In a 60 Minutes interview with journalist Anderson Cooper that was shared with the Milwaukee Journal-Sentinel ahead of its national broadcast on Sunday, Hitt elaborated on why he went along with the scheme. Hitt told Cooper that he signed his name onto papers submitted to Congress, the National Archives, a federal judge and then-Wisconsin Secretary of State Doug La Follette stating that he was a certified presidential elector for Trump because he didn't want to be blamed for then-candidate Joe Biden winning the Badger State's electoral votes.

"If my lawyer is right, and the whole reason Trump loses Wisconsin is because of me, I would be scared to death," Hitt told Cooper. "It was not a safe time."

READ MORE: Details from Trump attorney offer 'new meat on the bones' in fake elector scheme: ex-prosecutor

During a 2022 deposition, Hitt made a similar argument, saying there was uncertainty about how Trump supporters would react if they believed the election was unjustly stolen from Trump.

"There was just a general concern about — about safety. And ... how we were going to keep everybody safe if somebody wanted to disrupt something or if there was a protest that would occur," Hitt said at the time.

"I also, throughout this time, got several phone calls to my office that my secretary relayed to me demanding to know my exact location," he continued. "I never verified, but I got a lot of threatening emails, quite frankly, from both sides of the political aisle.
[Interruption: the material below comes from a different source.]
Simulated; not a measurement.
{"formula": "Be4Te3Se", "space_group": "P-4m2", "property": "point defect", "of": {"defect": "N on Te's site", "site": ["Te", "2f", 0.5, 0.5, 0.2595]}, "method": {"name": "r²SCAN supercell at one k-point, searched from several starting structures in PBEsol, corrected for its size, and set against HSE06's band edges", "program": "VASP 6.6.1, with our DFT code for the band edges and the permittivity, and pydefect 0.10.1 for the correction", "known_error": "Twenty-four acceptors' levels were 0.26 eV from measured ones on average, and mostly too deep; formation energies were 0.5 eV off for Schottky and Frenkel pairs, nearly all in halides, and a like calculation of neutral oxygen vacancies was 0.8 eV off."}, "notes": ["N₂ is taken as no richer than at 1000 K and 1 bar, and all else is at 0 K.", "The remaining notes are on the crystal's structure and ground state.", "The gap in r²SCAN is typically 20 to 30% too narrow, by our tests.", "With spin–orbit coupling a gap in r²SCAN is usually too narrow, so it needn't be nearer the real one than the gap without."], "caution": "Some of these results are doubtful; see the notes after them.", "values": {"host_band_gap_eV": 2.63, "stable_charges": [0, -1], "transition_levels": [{"charges": "0/-1", "above_valence_band_eV": 0.1, "below_conduction_band_eV": 2.53, "kind": "shallow acceptor"}], "formation_energy_with_fermi_level_at_valence_band_top_eV": {"0": 2.74, "-1": 2.84}, "formation_energy_with_fermi_level_in_mid_gap_eV": 1.52, "growth_for_these_energies": {"favours_the_defect": "most", "chemical_potentials_from_elements_at_0_K_eV": {"N": -1.65, "Te": 0.0}, "in_equilibrium_with": ["the phases into which the crystal would decompose, in its place", "elemental Te", "solid BeTe from the Materials Project", "solid Be₃N₂ from the Materials Project"]}}, "structure": {"cell": {"a": 3.92, "c": 11.049}, "sites": [["Be", "2g", 0, 0.5, 0.13], ["Be", "2g", 0, 0.5, 0.6103], ["Te", "1a", 0, 0, 0], ["Te", "2f", 0.5, 0.5, 0.2595], ["Se", "1d", 0, 0, 0.5]], "relaxed_in": "r²SCAN", "starting_structure": "a calculated one, made by putting other elements into a structure from the Materials Project or the Crystallography Open Database and relaxing it with the learned potential PET-OMat"}, "ground_state": {"method": "r²SCAN", "program": "our DFT code", "energy_above_hull_meV_per_atom": 28, "magnetic_order": "none"}, "notes_on_the_results": {"notes": ["Charges from +1 to −1 were calculated, in a supercell of 64 atoms whose images lie 11.1 Å apart. There, at one mean-value k-point, away from Γ, VASP relaxed eight defect structures with PBEsol, and then, with r²SCAN, the best at each charge that the defect held. A relaxation stops, often at its first step in the second functional, once it is predicted to gain under 4 meV more in the first or 8 meV in the second, and that gain is counted. One that runs out of steps may have up to 50 meV left. The size correction (after Kumagai and Oba) uses a static permittivity of 8.1 to 8.2 by axis. Of two sites it is on the one that is lowest at a charge of −1, by 0.01 eV in PBEsol. Its other charges were started only there, and on another site its levels may differ.", "Aligned by the mean electrostatic potential, HSE06's valence-band top lies 0.30 eV below r²SCAN's, and its conduction-band bottom 0.03 eV above r²SCAN's, whose gap is 2.30 eV with the supercell's settings. These values leave out spin–orbit coupling, which narrows the ground state's gap by 0.28 eV. Unless it is said below, a deep level stays put while those edges move, so its depth changes by that edge's shift.", "The level (0/−1) is shallow: no deeper state of its hole was found by a search that began in PBEsol, and a hydrogen-like model with a calculated band mass of 0.48 free-electron masses binds it by roughly 0.098 eV.", "At a charge of −1, it has 4 Be at 1.71 Å, where Te had 4 Be at 2.43 Å, and 4 Be atoms have moved 0.7 Å towards the defect's site.", "These energies put the crystal 28 meV per atom above its competing phases of other formulas, which is within the functional's error, so it is taken as level with them, which narrows the chemical potentials' range or fixes them.", "Only the nearest neighbours are listed, so longer bonds may be left out. HSE06 often makes so wide a gap too narrow, by a few tenths of an eV or, in the widest, by over 2 eV, so levels may lie further from one edge or both than is given, and one just inside the true gap may be missed. The edges' error also passes into the formation energies of charged states, and of those with a shallow or localised carrier."]}, "run_times": {"this_property": ["Our DFT code, r²SCAN single point (8 atoms, 50 k-points): 6 s on 4 vCPUs (AMD EPYC).", "Our DFT code, HSE06 single point with band energies (8 atoms, 50 k-points, bands at 3 k-points): 40 s on 16 vCPUs (AMD EPYC).", "Our DFT code, r²SCAN single point with band energies (8 atoms, 128 k-points, bands at 4 k-points): 10 s on 4 vCPUs (AMD EPYC).", "Our DFT code, r²SCAN DFPT Γ-point phonons, permittivity and Born charges with their ground state (8 atoms, 100 k-points, further k-points of its own for the field's response): 30 s on 16 vCPUs (AMD EPYC).", "pydefect, finite-size charge corrections, 7 runs: 3 s each on 4 vCPUs (AMD EPYC), summing to 21 s.", "Its runs, timed or not, include those on the perfect crystal, and any on an element, but not those behind its hull of competing phases."]}}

And so it was a volatile time, and our electors were worried, and so was I."

Hitt said they signed the paperwork saying that they were the state's presidential electors in the event that Trump's dispute of the official result showing Biden won the state by approximately 20,000 votes was successful. However, at the time Hitt and nine other Republicans met in the Wisconsin State Capitol in Madison to sign the fake elector papers, Wisconsin's supreme court confirmed Biden as the winner of the 2020 election, and lawsuits filed challenging the results had already been dismissed in federal court.